▸ Actions to take
1 - Using the vector subspace thread, answer these short questions.
(a) What form do the elements of the set in Jim's question have, and what can a be?
(b) Which point does the first reply ask about when it asks what the set contains?
(c) According to the note in the last post, what must the first and second component be for all vectors?
2 - In one to three sentences, explain why the last post of the vector subspace thread concludes that the set is closed under vector addition.

▸ Passage for review
^^^^
1. ## Vector subspace question

Hi all,

Here's a question I'm struggling with:

Show that the set of all elements of R^2 of the form (a, -a), where a is any real number, is a subspace of R^2. Give a geometric interpretation of the subspace. Any suggestions?

Thanks,
Jim

2. 1) Does the set contain (0,0)?

2) Is the set closed under vector addition?

3) Is the set closed with respect to scalar multiplication?

3. Originally Posted by Plato
1) Does the set contain (0,0)?

2) Is the set closed under vector addition?

3) Is the set closed with respect to scalar multiplication?
How do I determine if the set is closed under vector addition or scalar multiplication?

4. Originally Posted by Jim Newt
How do I determine if the set is closed under vector addition or scalar multiplication?
Note: for all vectors the first and second component must be addative inverses.

let $\displaystyle v_1=(x,-x)$ and
$\displaystyle v_2=(y,-y)$ be any vectors in the subspace
Then
$\displaystyle v_1+v_2=(x,-x)+(y,-y)=(x+y,-x-y)=(x+y,-(x+y))$

Since the first and 2nd components are addative inverses the same is closed under vector addition.

I hope this helps.
^^^^
▸ Data block
it's 29 kJ/mol (31%) off, and orders only 16 of 21 clear pairs rightly, so it doesn't predict selectivities. Its 22 activation energies are 30 kJ/mol (51%) too low on average. No molecule tested an oxidation, fluoride's attack on Si, or any bond of Si or Ge but Si–O, and nothing tested HfO₂, ZrO₂, a low-k film or any III–V compound but AlN. For Si–O bonds, ωB97M-V's barriers are 13 kJ/mol (19%) too high on average for four methylsiloxanes with H₃O⁺ and OH⁻, but 31 (31%) too low against six etch rates of silica. Water's own path also runs in such a bath, so a barrier above water's doesn't mean that this etchant slows the step. In our own tests, three new searches in place of the one, with a slightly earlier way of choosing the path, moved 102 barriers by 4 kJ/mol (6%) on average, 13 of them by over 10, and by at most 26. Converging and vibrating the structures again in a triple-zeta basis on every atom moved 21 smaller cases' barriers by 1.2 kJ/mol (1.4%) on average, and by at most 4. The forces leave out the grid's response. Adding it, on a finer grid, moved 34 structures' free energies by 0.3 kJ/mol on average (0.4% of a typical barrier), and by at most 3.", "separate_reactants": {"about": "The zero of every level is the cluster alone at 1 mol/L, and the etchant together with its waters at 1 mol/L, each in the continuum.", "cluster": {"centre": "Si6", "centre's_charge": 2.11, "centre's_neighbours": [{"atoms": "Si6–O5", "group": "O(B), which leaves", "length_ang": 1.568, "bond_order": 0.88, "charge": -0.95, "hydrogen_bonds_accepted": 0}, {"atoms": "Si6–F7", "group": "F", "length_ang": 1.597, "bond_order": 0.64, "charge": -0.58, "hydrogen_bonds_accepted": 0, "angle_from_the_leaving_atom": 115}, {"atoms": "Si6–F8", "group": "F", "length_ang": 1.597, "bond_order": 0.64, "charge": -0.58, "hydrogen_bonds_accepted": 0, "angle_from_the_leaving_atom": 116}, {"atoms": "Si6–F9", "group": "F", "length_ang": 1.597, "bond_order": 0.64, "charge": -0.58, "hydrogen_bonds_accepted": 0, "angle_from_the_leaving_atom": 110}], "highest_filled_eV": -10.279, "lowest_empty_eV": 0.675}, "etchant_with_its_waters": {"molecules": "OH⁻ + 3 H₂O", "highest_filled_eV": -9.85}}, "mechanism": "associative: the centre takes a new group, and the bond breaks afterwards", "lowest_path_found": [{"point": "the reactants' complex", "molecules": "BSiH₃O₄F₃⁻ + OH⁻ + 3 H₂O", "free_energy_at_25_C_kJ_per_mol": {"ωB97M-V": 34.6, "PBE0-D3(BJ)": 34.4, "r²SCAN-D4": 26.8, "LC-ωPBE-D3(BJ)": 40.3, "ωB97M-V in C-PCM": 35.9}, "energy_without_thermal_terms_by_ωB97M-V_kJ_per_mol": -37.8, "centre": "Si6", "centre's_charge": 2.09, "centre's_neighbours": [{"atoms": "Si6–O5", "group": "O(B), which leaves", "length_ang": 1.554, "bond_order": 0.92, "charge": -0.94, "hydrogen_bonds_accepted": 0}, {"atoms": "Si6–F7", "group": "F", "length_ang": 1.6, "bond_order": 0.64, "charge": -0.58, "hydrogen_bonds_accepted": 0, "angle_from_the_leaving_atom": 112}, {"atoms": "Si6–F8", "group": "F", "length_ang": 1.598, "bond_order": 0.64, "charge": -0.58, "hydrogen_bonds_accepted": 0, "angle_from_the_leaving_atom": 116}, {"atoms": "Si6–F9", "group": "F", "length_ang": 1.598, "bond_order": 0.63, "charge": -0.57, "hydrogen_bonds_accepted": 0, "angle_from_the_leaving_atom": 115}]}, {"point": "saddle 1", "what": "Between the two ends of its descents, Si6–O13 forms and H23 moves from O13 to O11.", "unstable_mode_per_cm": "119i", "that_mode_mostly_changes": ["Si6–O13"], "free_energy_at_25_C_kJ_per_mol": {"ωB97M-V": 46.3, "PBE0-D3(BJ)": 49.7, "r²SCAN-D4": 39.4, "LC-ωPBE-D3(BJ)": 55.1, "ωB97M-V in C-PCM": 43.6}, "energy_without_thermal_terms_by_ωB97M-V_kJ_per_mol": -32.0, "centre": "Si6", "centre's_charge": 2.06, "centre's_neighbours": [{"atoms": "Si6–O5", "group": "O(B), which leaves", "length_ang": 1.562, "bond_order": 0.89, "charge": -0.92, "hydrogen_bonds_accepted": 0}, {"atoms": "Si6–F7", "group": "F", "length_ang": 1.622, "bond_order": 0.6, "charge": -0.6, "hydrogen_bonds_accepted": 0, "angle_from_the_leaving_atom": 105}, {"atoms": "Si6–F8", "group": "F", "length_ang": 1.602, "bond_order": 0.63, "charge": -0.58, "hydrogen_bonds_accepted": 0, "angle_from_the_leaving_atom": 119}, {"atoms": "Si6–F9", "group": "F", "length_ang": 1.602, "bond_order": 0.62, "charge": -0.57, "hydrogen_bonds_accepted": 0, "angle_from_the_leaving_atom": 120}, {"atoms": "Si6–O13", "group": "OH₂", "length_ang": 2.613, "bond_order": 0.12, "charge": -0.84, "hydrogen_bonds_accepted": 0, "angle_from_the_leaving_atom": 83}]}, {"point": "intermediate 1", "what": "an adduct", "molecules": "BSiH₄O₅F₃²⁻ + 3 H₂O", "free_energy_at_25_C_kJ_per_mol": {"ωB97M-V": -43.8, "PBE0-D3(BJ)": -34.7, "r²SCAN-D4": -42.7, "LC-ωPBE-D3(BJ)": -37.3, "ωB97M-V in C-PCM": -44.7}, "energy_without_thermal_terms_by_ωB97M-V_kJ_per_mol": -133.9, "centre": "Si6", "centre's_charge": 1.97, "centre's_neighbours": [{"atoms": "Si6–O5", "group": "O(B), which leaves", "length_ang": 1.626, "bond_order": 0.75, "charge": -0.92, "hydrogen_bonds_accepted": 0}, {"atoms": "Si6–F7", "group": "F", "length_ang": 1.65, "bond_order": 0.58, "charge": -0.61, "hydrogen_bonds_accepted": 0, "angle_from_the_leaving_atom": 119}, {"atoms": "Si6–F8", "group": "F", "length_ang": 1.717, "bond_order": 0.48, "charge": -0.64, "hydrogen_bonds_accepted": 0, "angle_from_the_leaving_atom": 96}, {"atoms": "Si6–F9", "group": "F", "length_ang": 1.748, "bond_order": 0.46, "charge": -0.64, "hydrogen_bonds_accepted": 1, "angle_from_the_leaving_atom": 91}, {"atoms": "Si6–O10", "group": "OH", "length_ang": 1.686, "bond_order": 0.67, "charge": -0.9, "hydrogen_bonds_accepted": 1, "angle_from_the_leaving_atom": 122}]}, {"point": "saddle 2", "what": "Between the two ends of its descents, Si6–O12 forms.", "unstable_mode_per_cm": "90i", "that_mode_mostly_changes": ["Si6–O12"], "free_energy_at_25_C_kJ_per_mol": {"ωB97M-V": 0.8, "PBE0-D3(BJ)": 15.7, "r²SCAN-D4": 3.3, "LC-ωPBE-D3(BJ)": 9.5, "ωB97M-V in C-PCM": -2.5}, "energy_without_thermal_terms_by_ωB97M-V_kJ_per_mol": -89.1, "centre": "Si6", "centre's_charge": 1.94, "centre's_neighbours": [{"atoms": "Si6–O5", "group": "O(B), which leaves", "length_ang": 1.676, "bond_order": 0.67, "charge": -0.93, "hydrogen_bonds_accepted": 0}, {"atoms": "Si6–F7", "group": "F", "length_ang": 1.697, "bond_order": 0.52, "charge": -0.65, "hydrogen_bonds_accepted": 0, "angle_from_the_leaving_atom": 165}, {"atoms": "Si6–F8", "group": "F", "length_ang": 1.666, "bond_order": 0.54, "charge": -0.63, "hydrogen_bonds_accepted": 0, "angle_from_the_leaving_atom": 99}, {"atoms": "Si6–F9", "group": "F", "length_ang": 1.724, "bond_order": 0.49, "charge": -0.62, "hydrogen_bonds_accepted": 1, "angle_from_the_leaving_atom": 89}, {"atoms": "Si6–O12", "group": "OH₂", "length_ang": 2.485, "bond_order": 0.15, "charge": -0.78, "hydrogen_bonds_accepted": 0, "angle_from_the_leaving_atom": 86}, {"atoms": "Si6–O13", "group": "OH", "length_ang": 1.73, "bond_order": 0.61, "charge": -0.91, "hydrogen_bonds_accepted": 1, "angle_from_the_leaving_atom": 94}]}, {"point": "intermediate 2", "what": "an adduct", "molecules": "BSiH₆O₆F₃²⁻ + 2 H₂O", "free_energy_at_25_C_kJ_per_mol": {"ωB97M-V": -6.0, "PBE0-D3(BJ)": 6.8, "r²SCAN-D4": -5.5, "LC-ωPBE-D3(BJ)": -1.6, "ωB97M-V in C-PCM": -10.1}, "energy_without_thermal_terms_by_ωB97M-V_kJ_per_mol": -94.7, "centre": "Si6", "centre's_charge": 1.93, "centre's_neighbours": [{"atoms": "Si6–O5", "group": "O(B), which leaves", "length_ang": 1.719, "bond_order": 0.6, "charge": -0.91, "hydrogen_bonds_accepted": 1}, {"atoms": "Si6–F7", "group": "F", "length_ang": 1.714, "bond_order": 0.5, "charge": -0.66, "hydrogen_bonds_accepted": 0, "angle_from_the_leaving_atom": 172}, {"atoms": "Si6–F8", "group": "F", "length_ang": 1.697, "bond_order": 0.51, "charge": -0.65, "hydrogen_bonds_accepted": 0, "angle_from_the_leaving_atom": 95}, {"atoms": "Si6–F9", "group": "F", "length_ang": 1.715, "bond_order": 0.5, "charge": -0.65, "hydrogen_bonds_accepted": 0, "angle_from_the_leaving_atom": 90}, {"atoms": "Si6–O12", "group": "OH₂", "length_ang": 2.034, "bond_order": 0.32, "charge": -0.73, "hydrogen_bonds_accepted": 0, "angle_from_the_leaving_atom": 88}, {"atoms": "Si6–O13", "group": "OH", "length_ang": 1.752, "bond_order": 0.58, "charge": -0.92, "hydrogen_bonds_accepted": 1, "angle_from_the_leaving_atom": 95}]}, {"point": "saddle 3", "what": "Between the two ends of its descents, H21 moves from O13 to O11 and H22 moves from O11 to O5.", "unstable_mode_per_cm": "777i", "that_mode_mostly_changes": ["O11–H22", "O5–H22"], "free_energy_at_25_C_kJ_per_mol": {"ωB97M-V": 17.8, "PBE0-D3(BJ)": 26.1, "r²SCAN-D4": 10.3, "LC-ωPBE-D3(BJ)": 19.7, "ωB97M-V in C-PCM": 16.9}, "energy_without_thermal_terms_by_ωB97M-V_kJ_per_mol": -65.8, "centre": "Si6", "centre's_charge": 1.93, "centre's_neighbours": [{"atoms": "Si6–O5", "group": "OH(B), which leaves", "length_ang": 1.773, "bond_order": 0.52, "charge": -0.82, "hydrogen_bonds_accepted": 0}, {"atoms": "Si6–F7", "group": "F", "length_ang": 1.723, "bond_order": 0.48, "charge": -0.63, "hydrogen_bonds_accepted": 1, "angle_from_the_leaving_atom": 91}, {"atoms": "Si6–F8", "group": "F", "length_ang": 1.702, "bond_order": 0.52, "charge": -0.65, "hydrogen_bonds_accepted": 0, "angle_from_the_leaving_atom": 174}, {"atoms": "Si6–F9", "group": "F", "length_ang": 1.695, "bond_order": 0.5, "charge": -0.65, "hydrogen_bonds_accepted": 0, "angle_from_the_leaving_atom": 89}, {"atoms": "Si6–O12", "group": "OH", "length_ang": 1.724, "bond_order": 0.61, "charge": -0.91, "hydrogen_bonds_accepted": 1, "angle_from_the_leaving_atom": 92}, {"atoms": "Si6–O13", "group": "OH₂", "length_ang": 1.967, "bond_order": 0.37, "charge": -0.71, "hydrogen_bonds_accepted": 0, "angle_from_the_leaving_atom": 88}], "other_changing_bonds": [{"atoms": "O5–H22", "length_ang": 1.166, "bond_order": 0.45}, {"atoms": "O11–H21", "length_ang": 1.505, "bond_order": 0.21}, {"atoms": "O11–H22", "length_ang": 1.265, "bond_order": 0.38}, {"atoms": "O13–H21", "length_ang": 1.039, "bond_order": 0.63}]}, {"point": "intermediate 3", "what": "an adduct", "molecules": "BSiH₆O₆F₃²⁻ + 2 H₂O", "free_energy_at_25_C_kJ_per_mol": {"ωB97M-V": -24.2, "PBE0-D3(BJ)": -10.9, "r²SCAN-D4": -19.8, "LC-ωPBE-D3(BJ)": -19.3, "ωB97M-V in C-PCM": -26.1}, "energy_without_thermal_terms_by_ωB97M-V_kJ_per_mol": -115.4, "centre": "Si6", "centre's_charge": 1.93, "centre's_neighbours": [{"atoms": "Si6–O5", "group": "OH(B), which leaves", "length_ang": 1.936, "bond_order": 0.38, "charge": -0.74, "hydrogen_bonds_accepted": 0}, {"atoms": "Si6–F7", "group": "F", "length_ang": 1.712, "bond_order": 0.48, "charge": -0.63, "hydrogen_bonds_accepted": 1,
^^^^
▸ Responses per task
1 -
(a) They have the form (a, -a), where a is any real number.
(b) (0,0)
(c) They must be additive inverses.

2 - Adding any two vectors (x, -x) and (y, -y) in the subspace gives (x+y, -x-y), which equals (x+y, -(x+y)). The first and second components of this sum are additive inverses, so the set is closed under vector addition.